Match the impedance to get max power transfer. if u dont the full capabilty of the amp will not reach the sub and some will get reflected back reducing the sound and eventualy burning out ur amp or sub trust me i found out the hard way.
The easy way to explain it is think in water terms
u got two water pipes. if u join a 2 inch pipe to one the sme size the water flows freely (ie max power transfer)
if u join a 2 inch pie to a half inch pipe u get a blockage as such and there fore the water dont flow freely and puts preasure in the line .
is that good enough.
tell i bin doin this electronics bollox at college for 5 years ay.:)
yeah, like lod sed! spoken like a text book! LOL!
Simple really. Assume that the amp provides a constant voltage swing (hypothetically call it 20rms for now)
Power = voltage squared divided by impedance.
V-squared = 400
Hence, at 8 ohm, power = 50W
at 4 ohm, power = 100Watts RMS.
Or at 2 ohm, power = 200 RMS
1 ohm gives 400 RMS.
Problem arrises that the transistors in the amp need to be capable of matching these huge current swings (power is current squared multiplied by impedence)

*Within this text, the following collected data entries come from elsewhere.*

{"formula": "CoRuAl2", "sg": "P4/mmm", "xc": "r2SCAN", "volume-specific absorption cross-section σ_abs/V of a small sphere in H₂O (400–700 nm) [μm²/μm³]": 21, "volume-specific absorption cross-section σ_abs/V of a small sphere in H₂O (700–1350 nm) [μm²/μm³]": 7.2}
{"formula": "ScRuRhSi2", "sg": "I-4m2", "xc": "r2SCAN", "volume-specific absorption cross-section σ_abs/V of a small sphere in H₂O (400–700 nm) [μm²/μm³]": 17, "volume-specific absorption cross-section σ_abs/V of a small sphere in H₂O (700–1350 nm) [μm²/μm³]": 6.5}
{"formula": "LuNiSi2", "sg": "Cmcm", "xc": "r2SCAN", "volume-specific absorption cross-section σ_abs/V of a small sphere in H₂O (400–700 nm) [μm²/μm³]": 14, "volume-specific absorption cross-section σ_abs/V of a small sphere in H₂O (700–1350 nm) [μm²/μm³]": 7.9}
{"formula": "Sc3IrGa3Sn2", "sg": "P-62m", "xc": "r2SCAN", "volume-specific absorption cross-section σ_abs/V of a small sphere in H₂O (400–700 nm) [μm²/μm³]": 9.0, "volume-specific absorption cross-section σ_abs/V of a small sphere in H₂O (700–1350 nm) [μm²/μm³]": 3.1}
{"formula": "A15 Nb3Au", "xc": "r2SCAN", "volume-specific absorption cross-section σ_abs/V of a small sphere in H₂O (400–700 nm) [μm²/μm³]": 10, "volume-specific absorption cross-section σ_abs/V of a small sphere in H₂O (700–1350 nm) [μm²/μm³]": 3.2}
{"formula": "ScTiPdPt", "sg": "F-43m", "xc": "r2SCAN", "volume-specific absorption cross-section σ_abs/V of a small sphere in H₂O (400–700 nm) [μm²/μm³]": 24, "volume-specific absorption cross-section σ_abs/V of a small sphere in H₂O (700–1350 nm) [μm²/μm³]": 5.6}
{"formula": "SrIrSi", "sg": "Cmce", "xc": "r2SCAN", "volume-specific absorption cross-section σ_abs/V of a small sphere in H₂O (400–700 nm) [μm²/μm³]": 22, "volume-specific absorption cross-section σ_abs/V of a small sphere in H₂O (700–1350 nm) [μm²/μm³]": 6.4}
{"formula": "MnFe3", "sg": "P-6m2", "xc": "r2SCAN", "volume-specific absorption cross-section σ_abs/V of a small sphere in H₂O (400–700 nm) [μm²/μm³]": 15, "volume-specific absorption cross-section σ_abs/V of a small sphere in H₂O (700–1350 nm) [μm²/μm³]": 6.5}
{"formula": "Sc3PtGa2Al3", "sg": "P-62m", "xc": "r2SCAN", "volume-specific absorption cross-section σ_abs/V of a small sphere in H₂O (400–700 nm) [μm²/μm³]": 13, "volume-specific absorption cross-section σ_abs/V of a small sphere in H₂O (700–1350 nm) [μm²/μm³]": 4.5}
{"formula": "Cr2Al", "sg": "I4/mmm", "xc": "r2SCAN", "volume-specific absorption cross-section σ_abs/V of a small sphere in H₂O (400–700 nm) [μm²/μm³]": 9.5, "volume-specific absorption cross-section σ_abs/V of a small sphere in H₂O (700–1350 nm) [μm²/μm³]": 2.9}
{"formula": "Zn2In", "sg": "Fd-3m", "xc": "r2SCAN", "volume-specific absorption cross-section σ_abs/V of a small sphere in H₂O (400–700 nm) [μm²/μm³]": 1.8, "volume-specific absorption cross-section σ_abs/V of a small sphere in H₂O (700–1350 nm) [μm²/μm³]": 0.40}
{"formula": "VMnSi4", "sg": "C2/m", "xc": "r2SCAN", "volume-specific absorption cross-section σ_abs/V of a small sphere in H₂O (400–700 nm) [μm²/μm³]": 5.4, "volume-specific absorption cross-section σ_abs/V of a small sphere in H₂O (700–1350 nm) [μm²/μm³]": 3.5}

So at 1 ohm and 400watts, current = 20amps...pretty big all things considered.
Now things get silly. Say your amp has a voltage swing for 20V but only a current capability of 15A.
8 ohm, 50Watts (V=20 I=2.5)
4 ohm, 100Watts (V=20 I=5)
2 ohm, 200watts (V=20 I=10)
1 ohm, 225watts....not 400. (V=15 I=15)
It all goes horrid.
And then the amp's internal resistance becomes larger than the load on the output, causing more power to be lost through heat in the amp than the thing is pumping into you subs (or main speakers if you're as crazy with sound as myslelf). This can cause amp-meltdown and hence, the manufacturers don't like giving you a guaranttee on doing very low impedances.
Summary: (this thing looks like a lab report already...wonder if i can hand it in to one of my lecturers...if you're out there Mr Stansbridge, perhaps you could mark my exam paper up a bit :-) )
If your amp is desgned to run at 2 ohm and the restricting factor is the voltage swing, putting 4 ohm speakers on it will give you only half the power. If it's current that the limiting factor at 2 ohm, you'll get power out of your 4 ohm speakers a lot closer to the value the amp quotes for 2 ohms.
In my personal experience (stickin a scope on the end of my amps cos uni work is boring without a little spice) it's the current that usually limits amps that run to 2 ohm. An amp I have does 200watts into 4 ohms and only 300 into 2 ohms, not 400.
Good luck...and get some mamoth-thick wiring when working into small impednaces.
DeanDTurb
28-01-2004, 09:09 AM
you dont have to get low guae wire for low impedence ratings, go by the fuse rating on the amp
You don't need lower guage wire to the amp from the battery for lower impedances, but you do from the amp to the speaker as lower impedances use higher current and lower voltage to produce the same power as higher impedances.